* _Source document_:
Section 12. Attendance at Stockholders’ Meetings. Except as otherwise provided by the Articles of Incorporation or the By-Laws, any stockholder of the Corporation shall be entitled to

6


 

attend any meeting of stockholders of the Corporation regardless of whether such stockholder shall be entitled to vote any shares thereat or to have received notice thereof.
ARTICLE III — BOARD OF DIRECTORS
Section 1. Election and Term. Except as otherwise provided by law or by the Articles of Incorporation, and subject to the provisions of Sections 2, 13, 14 and 15 of this Article III, directors shall be elected at the annual meeting of stockholders to serve until the next annual meeting of stockholders and until their successors are elected and qualify or until their earlier resignation or removal.
Section 2. Qualification. Acceptance of the office of director may be expressed orally or in writing. The Board of Directors or the stockholders may fix, from time to time, such qualifications, if any, for election as a director or the continued holding of such office as they may deem appropriate in view of the Corporation’s business. Whenever any director of the Corporation ceases to be an employee of the Corporation and of all corporations that control or are under common control with the Corporation, he or she shall thereupon also cease to be a director of the Corporation without any further action on his or her part or on the part of the Board of Directors or the Chairman of the Board.

7


 

Section 3. Number. The Corporation shall have three directors as of the date of adoption hereof and thereafter such number as shall be fixed from time to time by resolution of the Board of Directors or by action of the Stockholders.

* _Task prompt_:
According to the by-laws excerpt, how many directors shall the Corporation have as of the date of adoption?

* _Dataset_:

According to r2SCAN, the Cr-Ga-Al compound Cr6GaAl (Pm-3) (remark: without LO-TO splitting) has a maximum zone-center phonon frequency (no LO-TO splitting) of 343 cm^-1.
At the r2SCAN level, the mercury zinc oxide HgZnO2 (R-3m) (remark: without LO-TO splitting) shows a maximum zone-center phonon frequency (no LO-TO splitting) of 658 cm^-1.
According to r²SCAN+rVV10, ZnAl2Te2Se2 (P1) (remark: without LO-TO splitting) has a maximum zone-center phonon frequency (no LO-TO splitting) of 364 cm^-1.
According to r2SCAN, the silver chromium tin selenide AgCrSnSe4 (Imma) (remark: without LO-TO splitting) has a maximum zone-center phonon frequency (no LO-TO splitting) of 269 cm^-1.
According to r²SCAN+rVV10, In2GeTe (I-42d) (remark: without LO-TO splitting) has a maximum zone-center phonon frequency (no LO-TO splitting) of 247 cm^-1.
At the r2SCAN level, the lanthanum bismuth oxide La3BiO3 (C2/m) (remark: without LO-TO splitting) shows a maximum zone-center phonon frequency (no LO-TO splitting) of 457 cm^-1.
At the r²SCAN+U level, Zn2Mn(PO4)2 (P21/c) (remark: without LO-TO splitting) shows a maximum zone-center phonon frequency (no LO-TO splitting) of 1119 cm^-1.
At the r2SCAN level, the praseodymium osmium boride PrOs2B2 (Fddd) (remark: without LO-TO splitting) shows a maximum zone-center phonon frequency (no LO-TO splitting) of 786 cm^-1.
According to r²SCAN+rVV10, the lanthanum bismuth indium telluride LaBiIn2Te4 (P2/m) (remark: without LO-TO splitting) has a maximum zone-center phonon frequency (no LO-TO splitting) of 138 cm^-1.
According to r2SCAN, BaSb2B4O12 (C2/c) (remark: without LO-TO splitting) has a maximum zone-center phonon frequency (no LO-TO splitting) of 1404 cm^-1.
According to r2SCAN, the zirconium titanium nitride ZrTiN (Pmmn) (remark: without LO-TO splitting) has a maximum zone-center phonon frequency (no LO-TO splitting) of 626 cm^-1.
At the r2SCAN level, the Tm-Hg compound TmHg (Pm-3m) (remark: without LO-TO splitting) shows a maximum zone-center phonon frequency (no LO-TO splitting) of 82 cm^-1.
At the r²SCAN+rVV10 level, the Na-Bi compound Na3Bi (Fm-3m) (remark: without LO-TO splitting) shows a maximum zone-center phonon frequency (no LO-TO splitting) of 164 cm^-1.
At the r²SCAN+rVV10 level, the silver indium aluminum selenide Ag3InAl2Se6 (I-4) (remark: without LO-TO splitting) shows a maximum zone-center phonon frequency (no LO-TO splitting) of 374 cm^-1.
At the r2SCAN level, Cu2BeSnSe4 (I-4) (remark: without LO-TO splitting) shows a maximum zone-center phonon frequency (no LO-TO splitting) of 456 cm^-1.
At the r2SCAN level, the bismuth titanium oxide BiTi8O7 (Cmmm) (remark: has imaginary modes; without LO-TO splitting) shows a maximum zone-center phonon frequency (no LO-TO splitting) of 563 cm^-1.
According to r2SCAN, the zinc manganese sulfide ZnMn2S4 (Fd-3m) (remark: without LO-TO splitting) has a maximum zone-center phonon frequency (no LO-TO splitting) of 372 cm^-1.
At the r2SCAN level, Sn2Nb2O7 (C2/m) (remark: without LO-TO splitting) shows a maximum zone-center phonon frequency (no LO-TO splitting) of 832 cm^-1.
According to r2SCAN, NaTiO(PO4) (P21/c) (remark: without LO-TO splitting) has a maximum zone-center phonon frequency (no LO-TO splitting) of 1137 cm^-1.
According to r²SCAN+U, the calcium zinc cobalt fluoride CaZnCo2F8 (Cmmm) (remark: without LO-TO splitting) has a maximum zone-center phonon frequency (no LO-TO splitting) of 502 cm^-1.
According to r²SCAN+U, the manganese indium zirconium fluoride MnInZrF7 (Cmcm) (remark: has imaginary modes; without LO-TO splitting) has a maximum zone-center phonon frequency (no LO-TO splitting) of 585 cm^-1.
At the r²SCAN+rVV10 level, the barium selenide Ba2Se3 (Cmc21) (remark: without LO-TO splitting) shows a maximum zone-center phonon frequency (no LO-TO splitting) of 210 cm^-1.
At the r²SCAN+rVV10 level, K4PdP2S8 (P-1) (remark: without LO-TO splitting) shows a maximum zone-center phonon frequency (no LO-TO splitting) of 599 cm^-1.
According to r2SCAN, the lanthanum gadolinium oxide La7GdO12 (I212121) (remark: without LO-TO splitting) has a maximum zone-center phonon frequency (no LO-TO splitting) of 524 cm^-1.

* _Result below_:
Three directors.